Scan the records below and copy every line that contains the string "nitride".

§ **TASK MATERIAL**
● ● ● ● ●

{"compound": "aluminium phosphate (AlPO4)", "space_group": "Cc", "method": "r2SCAN0", "theoretical least direct gap [eV]": 8.72, "density [g/cm³]": 2.42, "energy above competing phases [meV/atom]": 13, "expt.": "AlPO4 (berlinite, P3121): density 2.64 g/cm³"}
{"compound": "magnesium tantalum tungsten nitride (Mg2TaWN5)", "space_group": "Cm", "method": "HSE06", "theoretical least direct gap [eV]": 1.99}
{"compound": "KHSO4·H2O", "space_group": "P1", "method": "r2SCAN+rVV10", "theoretical least direct gap [eV]": 6.08}
{"compound": "barium copper rhenium oxide (Ba4Cu3ReO12)", "space_group": "R-3m", "method": "r²SCAN", "theoretical least direct gap [eV]": 1.02}
{"compound": "silver gallium tin selenide (AgGaSnSe4)", "space_group": "I-4", "method": "HSE06", "theoretical least direct gap [eV]": 1.84}
{"compound": "gadolinium gallium fluoride (GdGaF6)", "space_group": "R-3", "method": "r²SCAN", "theoretical least direct gap [eV]": 6.81}
{"compound": "lithium gallium selenide (Li5GaSe4)", "space_group": "P-42m", "method": "HSEsol", "theoretical least direct gap [eV]": 3.45, "density [g/cm³]": 3.30, "energy above competing phases [meV/atom]": 37, "expt.": "Li5GaSe4 (monoclinic Li5GaS4-type, P21/m): band gap 3.2 eV (powder, diffuse reflectance spectroscopy)"}
{"compound": "beryllium niobium nitride (Be3NbN3)", "space_group": "P63/mmc", "method": "HSE06", "theoretical least direct gap [eV]": 2.20}
{"compound": "lithium manganese oxide (Li2Mn2O3)", "space_group": "I-4m2", "method": "HSE06", "theoretical least direct gap [eV]": 3.22}
{"compound": "rubidium beryllium gold sulfide (RbBeAuS2)", "space_group": "Cccm", "method": "HSEsol", "theoretical least direct gap [eV]": 1.88, "theoretical band gap with spin-orbit coupling [eV]": 1.65, "density [g/cm³]": 5.28, "energy above competing phases [meV/atom]": 30}
{"compound": "rubidium strontium tantalum oxide (RbSrTaO4)", "space_group": "P4/nmm", "method": "HSE06", "theoretical least direct gap [eV]": 3.87, "density [g/cm³]": 6.37}
{"compound": "cesium palladium sulfide (Cs2Pd3S4)", "space_group": "Fmmm", "method": "HSE06", "theoretical least direct gap [eV]": 2.53}
{"compound": "potassium hydrogen difluoride (KHF2)", "space_group": "C2", "method": "HSE06", "theoretical least direct gap [eV]": 9.30}
{"compound": "iron oxyfluoride (FeOF)", "space_group": "Pmn21", "method": "r²SCAN", "theoretical least direct gap [eV]": 1.92}
{"compound": "potassium germanium chloride (KGeCl3)", "space_group": "P21/m", "method": "HSE06", "theoretical least direct gap [eV]": 4.51}
{"compound": "barium copper oxide (Ba2Cu3O5)", "space_group": "Imm2", "method": "r²SCAN", "theoretical least direct gap [eV]": 0.92}
{"compound": "B1 barium oxide", "method": "PBE", "theoretical least direct gap [eV]": 2.10, "expt.": "smallest direct gap 3.98 eV (NaCl type, single crystal, 2 K, direct gap at X point)"}
{"compound": "CsMnVO4", "space_group": "I-4", "method": "r2SCAN+U", "theoretical least direct gap [eV]": 3.13}
{"compound": "Rb2PbBr2Cl4", "space_group": "I4/mmm", "method": "HSE06", "theoretical least direct gap [eV]": 1.67}
{"compound": "copper gallium bromide (CuGaBr4)", "space_group": "I-4", "method": "HSE06", "theoretical least direct gap [eV]": 3.43}
{"compound": "perite (PbBiO2Cl)", "method": "HSE06+D3", "theoretical least direct gap [eV]": 3.00, "density [g/cm³]": 8.57, "energy above competing phases [meV/atom]": -72, "expt.": "optical gap 2.45 eV (at an unstated temperature, by diffuse reflectance, on a powder), density 8.16 g/cm³ (perite)"}
{"compound": "potassium silver gold iodide (K2AgAuI6)", "space_group": "C2/m", "method": "HSE06", "theoretical least direct gap [eV]": 1.15}
{"compound": "ClF3", "space_group": "P1", "method": "HSE06", "theoretical least direct gap [eV]": 4.88}
{"compound": "copper magnesium gallium sulfide (CuMg2GaS4)", "space_group": "Pmn21", "method": "HSE06", "theoretical least direct gap [eV]": 3.08}
{"compound": "LuAgF4", "space_group": "Pnma", "method": "HSE06", "theoretical least direct gap [eV]": 4.26, "density [g/cm³]": 7.66, "energy above competing phases [meV/atom]": -4}
{"compound": "silver indium sulfide (AgInS2)", "space_group": "R-3m", "method": "HSE06", "theoretical least direct gap [eV]": 0.91, "expt.": "AgInS2 (chalcopyrite, I-42d): band gap 1.9 eV (direct, at unspecified low temperature, electroreflectance)"}
{"compound": "CaZn(CO3)2", "space_group": "R-3", "method": "HSE06", "theoretical least direct gap [eV]": 7.14}
{"compound": "AgReO4", "space_group": "I-42m", "method": "HSE06", "theoretical least direct gap [eV]": 3.25}
{"compound": "CsY(SeO3)2", "space_group": "P63mc", "method": "PBE", "theoretical least direct gap [eV]": 4.34}
{"compound": "cesium titanium trichloride (CsTiCl3)", "space_group": "P63/mmc", "method": "r²SCAN", "theoretical least direct gap [eV]": 0.92}
{"compound": "Cr3OsO6(OH)2", "space_group": "C2/m", "method": "r²SCAN", "theoretical least direct gap [eV]": 0.63}
{"compound": "potassium lithium niobium oxide (KLi2NbO4)", "space_group": "P3121", "method": "r2SCANh", "theoretical least direct gap [eV]": 6.10, "density [g/cm³]": 3.24, "energy above competing phases [meV/atom]": 46}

● ● ● ● ●

§ **RESULT OF THE EXERCISE**
{"compound": "magnesium tantalum tungsten nitride (Mg2TaWN5)", "space_group": "Cm", "method": "HSE06", "theoretical least direct gap [eV]": 1.99}
{"compound": "beryllium niobium nitride (Be3NbN3)", "space_group": "P63/mmc", "method": "HSE06", "theoretical least direct gap [eV]": 2.20}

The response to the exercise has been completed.